As Gross and Coulson LJJ explained in Goodlife, it is not every burdensome clause that is properly regarded as an onerous one. A clause in common use is “less likely properly to be regarded as onerous especially between two commercial parties since that is the business in which they knowingly operate” (see Judge Waksman in Allan). As Bingham LJ said in Interfoto at page 445E, “common form or usual terms regularly encountered in this business” were not covered by the doctrine.

ii)

The argument that the pay first clause was hidden away in clause 30.13 cannot avail the Owner and the Club when the Insured was represented by a professional marine insurance broker. That broker ought to have drawn the Insured’s attention to it. Indeed, I would venture to suggest that the onerous clause doctrine could never be applicable in any normal case in which a party has its own professional broker or adviser acting for it in the transaction.

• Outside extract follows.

Calculated properties

According to HSE06-D3(BJ)//r2SCAN+rVV10, the reaction O-[C8H11O2Si]* + Ru(EtCp)2 → O-Ru(EtCp)* + [C8H11O2Si]EtCp (Ru(EtCp)2 = bis(ethylcyclopentadienyl)ruthenium) at a full inhibitor layer of trimethoxy(phenyl)silane (bound by SiPh(OMe)3 + H* → SiC8H11O2* + CH4O; 2.1 per nm²) on amorphous SiO2 with 4.1 OH/nm² (A = 1.45 nm² per cell) (remark: not checked against measurements; one patch of a glass that a learned potential made; the slab has a lower form) has a reaction energy (from the separated reactants to the adsorbed products) of 2.25 eV. According to r2SCAN-D4//ωB97X-D3(BJ), the GaClI + I⁺ + 2e⁻ channel in the electron ionization of gas-phase GaClI2 (remark: not checked against measurements) has a thermochemical threshold energy at 0 K of 13.17 eV. At the transition-state theory on rev-vdW-DF2//r2SCAN+rVV10 level, the reaction PCl2* → PCl* + Cl* (decomposition of an adsorbed fragment; the group's Cl moves to a surface Si atom that is two bonds from its site, and its P atom bonds to a surface Si atom that is two bonds from its site) at the two atoms of one dimer (Si-PCl2 and Si-Cl) on otherwise clean Si(001)-2×1 (2.36 nm² cell) (remark: r2SCAN+rVV10 missed its lab check on barriers; a bare dimer is flat rather than buckled in some state) shows a log10 of the rate constant of crossing the barrier in s⁻¹ (400 °C) of 11.3, a log10 of the rate constant of crossing the barrier in s⁻¹ (600 °C) of 11.6, a log10 of the rate constant of crossing the barrier in s⁻¹ (800 °C) of 11.8 and a log10 of the rate constant of crossing the barrier in s⁻¹ (1000 °C) of 11.9. At the ωB97M-V//ωB97X-D3(BJ) level, e + BrNO → Br + NO+ + 2e (dissociative ionization, gas phase) (remark: not checked against measurements) shows a thermochemical threshold energy at 0 K of 10.33 eV. At the r²SCAN level, an O atom (bonded to 2 In and 1 Ga; 3.69 Å from the defect) at interstitial H (charge -1; as a hydroxyl; nearest metals Zn at 2.4 Å, Zn at 2.6 Å, In at 2.8 Å, Zn at 3.2 Å and In at 3.3 Å) in amorphous InGaZnO4 of low density (5.53 g/cm³) (remark: such values missed their lab check; a learned potential made the glass; metals trap two of the electrons, and in HSE06 such forms are almost never as stable as charge +1) shows a quadrupole coupling C_Q of ¹⁷O of 5.66 MHz and a field-gradient asymmetry η of 0.14. According to r²SCAN, As_O in baddeleyite-type hafnia (defect charge +1, O site with CN = 3, host d(O–Hf) = 2.04–2.14 Å) (remark: such values missed their lab check) has an initial-state O 1s binding-energy shift from the perfect crystal (one atom 2.3 Å from the defect's centre) of 1.32 eV, an initial-state O 1s binding-energy shift from the perfect crystal (one atom 2.7 Å from the defect's centre, the lower in value of 2 sorts there) of 0.08 eV, an initial-state O 1s binding-energy shift from the perfect crystal (one atom 2.7 Å from the defect's centre, the higher in value of 2 sorts there) of 0.42 eV, an initial-state O 1s binding-energy shift from the perfect crystal (mean over 2 atoms 2.8 Å from the defect's centre) of 0.35 eV, an initial-state O 1s binding-energy shift from the perfect crystal (mean over 2 atoms 2.9 Å from the defect's centre) of 0.27 eV and an initial-state O 1s binding-energy shift from the perfect crystal (one atom 3.1 Å from the defect's centre) of 0.07 eV. At the HSE06 on r2SCAN geometries level, an In atom (bonded to 6 O; 2.94 Å from the defect) at interstitial H (charge +1; as a hydroxyl; nearest metals Zn at 2.4 Å, Zn at 2.5 Å, In at 2.6 Å, In at 2.7 Å and In at 2.9 Å) in amorphous oxide of In and Zn in the atomic ratio 2:1 (remark: such values missed their lab check, which had only other elements; a learned potential made the glass) shows a quadrupole coupling C_Q of ¹¹⁵In of -298 MHz. According to r2SCAN+rVV10 on rescaled r2SCAN geometries, H trapped at a vacancy of C in trigonal tantalum hemicarbide (Ta2C) in No. 164 (H adjacent to 6 Ta, relative to the defect-free crystal and gas-phase H2, pure C as reservoir for the removed C) (remark: not checked against measurements) has a solution energy (without zero-point energy) of 2.91 eV and a solution energy (with zero-point energy from r2SCAN) of 2.89 eV. At the transition-state theory on r2SCAN+rVV10 (no better than guessing on published processes) level, the initial uptake of MoOF4 after the inhibitor acetylacetone (enol) (100 Pa; a full layer wherever it stays) on clean Mo(110) vs. amorphous SiO2 with 4.1 OH/nm² (precursor pressure at the surface 10 Pa) (remark: this method missed its lab check on sticking probabilities; first steps on ideal surfaces, not a film's selectivity; one patch of a glass that a learned potential made; the limits are for a further step that takes 1 s or no time; the slab has a lower form; this approach missed its lab check on selectivity; uptake on Mo(110) is rough) shows a lower limit of log10 of the uptake rate on Mo(110) over that on SiO2 (250 °C) of -6.0, a lower limit of log10 of the uptake rate on Mo(110) over that on SiO2 (400 °C) of -7.8, a lower limit of log10 of the uptake rate on Mo(110) over that on SiO2 (550 °C) of -8.8, a upper limit of log10 of the uptake rate on Mo(110) over that on SiO2 (250 °C) of 0.0, a upper limit of log10 of the uptake rate on Mo(110) over that on SiO2 (400 °C) of -0.4 and a upper limit of log10 of the uptake rate on Mo(110) over that on SiO2 (550 °C) of -0.2. According to rev-vdW-DF2, the reaction RuCp2* → Ru(cyclo[CCHCHCHCH])(Cp)* + H* on Al-terminated RuAl(100) (remark: the barrier may be too low, as DFT didn't follow the whole path) has a C-H distance in the transition state (breaking bond) of 1.74 Å, a magnitude of the transition state's imaginary frequency (rigid slab) of 303 cm-1, a net Bader charge on the adsorbate in the transition state of -0.29 e and a zero-point correction to the forward barrier of -0.16 eV. At the r²SCAN level, Ca-doped tetragonal (P42/nmc) HfO2 with Ca on 3.12% of cation sites and compensating vacancies on 1.56% of O sites (epitaxial constraint: polar phase (111), biaxial strain -1%, orientation of lowest energy for this phase, 1 SQS, Hf31CaO63) (remark: the same calculation in r2SCAN+rVV10 missed its lab check; the tetragonal cell is distorted, and is tetragonal only on average) shows an energy relative to the polar Pca21 film of 46.8 meV per formula unit. At the HISS level, an N(Ga)2(Al) dangling-bond defect near the interfaces of Si3N4 with the polar faces of Al0.25Ga0.75N (1.0 Å into the Al0.25Ga0.75N from interface 2, the N face, (000-1), of Al0.25Ga0.75N against Si3N4, total charge 0, reaction: N• + H2 → N-H + H) (remark: one path at one site in one model; the dangling bond's spin starts on another atom; the bonds that change differ from those named; the released atom ends up bonded, not free; an end point may not be fully relaxed; more than one step, with one saddle converged; the path dips below its start; not checked against measurements) shows a forward barrier of 0.22 eV. At the ωB97X-D3(BJ) level, gaseous P(OMe)3⁺ (doublet, cation of: trimethoxyphosphine) shows a zero-point energy of 3.540 eV. At the r²SCAN level, the V_Si-H_i complex in sinoite (disilicon dinitride oxide) (net charge -3 e) shows a Bader charge of O (one atom 1.3 Å from the defect's centre) of -1.53 e, a Bader charge of N (one atom 1.8 Å from the defect's centre) of -2.21 e, a Bader charge of N (one atom 2.1 Å from the defect's centre) of -2.21 e, a Bader charge of N (one atom 2.2 Å from the defect's centre) of -2.21 e, a Bader charge of Si (one atom 2.7 Å from the defect's centre) of 3.11 e and a Bader charge of Si (mean over 2 atoms 2.9 Å from the defect's centre) of 3.11 e. At the HSE level, CsCl-type MgRh (remark: not checked against measurements) shows a product ρλ of resistivity and mean free path (constant mean free path) of 7.85 ×10⁻¹⁶ Ω m². At the HSE level, the V_B-V_N complex in c-boron nitride (net charge +1, electron spin 1/2, roughly Cs local symmetry) shows a net spin on all the B atoms of -0.02 electrons and a net spin on all the N atoms of 1.02 electrons. At the scalar-relativistic r2SCAN level, a two-atom system of uncharged Mg and Sb in free space (screened-to-unscreened ratio of the internuclear potential, for the lowest state found) (remark: not checked against measurements) shows a screening function (2 Å apart) of 0.000454, a screening function (2.2 Å apart) of 9.85e-05, a screening function (2.4 Å apart) of -7.23e-05 and a screening function (2.6 Å apart) of -0.000182. According to ωB97X-D3(BJ), gaseous WO2(OMe)2⁺ (doublet, cation of: dimethoxodioxotungsten) has a Hirshfeld charge on the W atom of 1.06 e, a least positive Hirshfeld charge on one lone O on the central W of -0.20 e, a most positive Hirshfeld charge on one lone O on the central W of -0.08 e, a Hirshfeld charge on each methoxo ligand of 0.11 e, a Hirshfeld spin population on the W atom of -0.04 and a lowest Hirshfeld spin population on one lone O on the central W of 0.17. At the r2SCAN with HSE06 band edges level, Ru_Ba in tetragonal BTO in No. 99 (best-case growth conditions for incorporation, μ_Ru = 0 eV and μ_Ba = -5.08 eV with the elemental standard states as zero) (remark: the perfect host is probably unstable at 0 K; not checked against measurements) shows a formation energy with Fermi level at valence band top (charge +5) of -4.02 eV, a formation energy with Fermi level at valence band top (charge +4) of -4.08 eV, a formation energy with Fermi level at valence band top (charge +3) of -2.50 eV, a formation energy with Fermi level at valence band top (charge +2) of -1.50 eV, a formation energy with Fermi level at valence band top (charge +1) of 0.45 eV and a formation energy with Fermi level at valence band top (charge 0) of 2.74 eV. At the ωB97M-V//ωB97X-D3(BJ) level, the gas-phase ion-pair formation e⁻ + CuCp(PH3) → CuCp⁻ + PH3⁺ + e⁻ (remark: not checked against measurements; a structure keeps a stray imaginary mode) shows a thermochemical threshold energy at 0 K of 10.78 eV. At the HSE06 on r2SCAN+rVV10 geometries level, polar α-In2Se3-type monolayer Ga2Se3 covered with a monolayer of SnSe2 (1×1 top layer, 1×1 polar bottom layer strained to fit, its intrinsic dipole pointing to SnSe2 above its fourfold side) (remark: not checked against measurements) shows a valence band offset (SnSe2's edge minus the polar layer's) of -1.089 eV, a valence band edge of SnSe2 relative to the vacuum below the polar layer of -7.796 eV, a conduction band offset (SnSe2's edge minus the polar layer's) of -1.596 eV and a conduction band edge of SnSe2 relative to the vacuum below the polar layer of -6.303 eV. According to B3LYP-D4/C-PCM, the second intermediate in the aqueous cleavage of the Si-Si bond of Si(OH)3-SiH3 (a cluster model of silicon) by HF (4 further explicit waters, etchant at 1 mol/L, associative path; at this point: with the bond broken and a new group on the center) has a Si-Si distance (bond to the leaving group) of 4.134 Å, a Si-F distance (new bond) of 1.612 Å and an angle between the new bond and the bond to the leaving group of 150 degrees. At the scalar-relativistic CCSD(T) level, a two-atom system of uncharged Rb and Os in free space (vs. Ecm, classical scattering on the repulsive part of V(r), lowest state found) (remark: not checked against measurements; less sure, as one determinant describes the pair poorly) shows a momentum-transfer cross section (at 100 eV) of 5.01 Å², a momentum-transfer cross section (at 300 eV) of 3.27 Å², a momentum-transfer cross section (at 1000 eV) of 1.86 Å² and a momentum-transfer cross section (at 3000 eV) of 1.03 Å². According to HSE06 on r2SCAN geometries, an In atom (neighbours O at 2.03, 2.08, 2.13, 2.19 and 2.29 Å; nearest metal In at 3.03 Å; 4.98 Å from the defect) at an O vacancy holding one H (charge 0; as H on metal; the missing O was bonded to 3 In and 1 Zn; nearest metals Zn at 2.1 Å, In at 2.1 Å, In at 2.2 Å, In at 2.4 Å and In at 3.4 Å) in amorphous oxide of In and Zn in the atomic ratio 5:1 (remark: not checked against measurements; a learned potential made the glass; it may ionize in a larger cell; this method's Ga and In couplings were 30 to 70% too small in two measured radicals; the isotropic part lacks core polarization; this form is never the stable one in HSE06) has an isotropic ¹¹⁵In hyperfine coupling of 35.3 MHz, a principal ¹¹⁵In hyperfine value (smallest in size) of 30.7 MHz, a principal ¹¹⁵In hyperfine value (middle in size) of 31.0 MHz and a principal ¹¹⁵In hyperfine value (largest in size) of 44.1 MHz.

That said, I certainly accept that the location of the pay first clause was not helpful to a clear understanding of the cover provided by the Policy.

iii)

Even if there had been no insurance broker acting for the Charterer, I agree with the judge that there was clear reference in the Certificate to the general provisions in the Booklet, so that any reader of the Certificate and the insuring clause in part 1 would have appreciated that general conditions appeared in part 5 of the Booklet. I agree also that: “[i]n a contract of marine insurance … the presence of a “pay first” provision cannot fairly be described as a bolt from the blue”.

iv)

In my judgment, Gross LJ’s dictum in Goodlife is applicable in this case. This was a commercial contract between parties of broadly equal bargaining power, in which the court should be slow to intervene.

92.

I would dismiss the red hand ground of appeal.